The company printed strong PAT of ₹110 Cr—but that’s down 6.7% YoY. This wasn’t a disaster; the concall made clear that FY26 was “very difficult and eventful,” with geopolitical disruption, steel volatility, and shipping-line closures compressing the last two months of execution.
The order book sits at ₹769 Cr, a 9% lift from ₹706 Cr at the start. Working capital deteriorated sharply: receivables jumped to ₹416 Cr (185 debtor days), and cash swung to near breakeven after the company deployed ₹36 Cr into capex and ₹33 Cr into acquiring Mabel Engineers.
The market is pricing Anup at 34.2x trailing EPS—well above its 5-year average P/E of 33.2x—a multiple the company must now defend amid margin pressure and execution risk.
The tension: a young, export-driven equipment manufacturer scaling aggressively into new verticals (nuclear, thermal power, skids, technical services) while working capital burns cash and execution remains lumpy quarter to quarter.
2. Introduction
The Anup Engineering Limited is a 62-year-old heat exchanger and process equipment manufacturer spun out of Arvind Limited in 2018. The Lalbhai Group sits at 41% ownership, with Sanjay Lalbhai serving as chairman (though stepped down in November 2025; Punit Lalbhai took over).

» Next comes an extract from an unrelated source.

Learned estimates of DFT results for materials that may not exist

Q: What does ML-r²SCAN+U+rVV10 give for Rb3FeNiCl7 (P-1)?
A: The formation energy from the elements is -1.7 eV atom⁻¹.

The business sits in a niche—custom-engineered, fixed-price equipment for oil refineries, petrochemicals, fertilizers, and power plants. Margins are guarded by technical moats (Helixchanger licensee from Lummus Tech, exclusive partnerships with Graham Corporation), a blue-chip customer roster (Reliance, IOC, GAIL, Nayara Energy), and a decades-long track record.
What changed in FY26: the company commissioned Phase-2 at its Kheda plant, boosting capacity from ~12,000 MTPA to 20,000 MTPA. Mabel Engineers, a Tamil Nadu-based silo/tank specialist, was acquired for ₹33 Cr in March 2024. A new design office at Vadodara came online. Technically, the chassis for ₹1,200 Cr+ revenue is now in place.
The catch: execution stumbled. FY26 was marked by raw material delays, constrained industrial gas supply, and shipping gridlock—the company couldn’t convert this infrastructure into profitable orders as fast as shareholders hoped.
3. Business Model: WTF Do They Even Do?
Anup makes heat exchangers (54% of FY26 revenue), pressure vessels (33%), and smaller volumes of reactors, centrifuges, towers, skids, and tanks. Every unit is custom-built—no standardization, no off-the-shelf economics. The engineering is bespoke; the metallurgy is exotic. A customer hands over a technical spec; Anup quotes a fixed price and a delivery date. Six to twelve months later, the equipment ships.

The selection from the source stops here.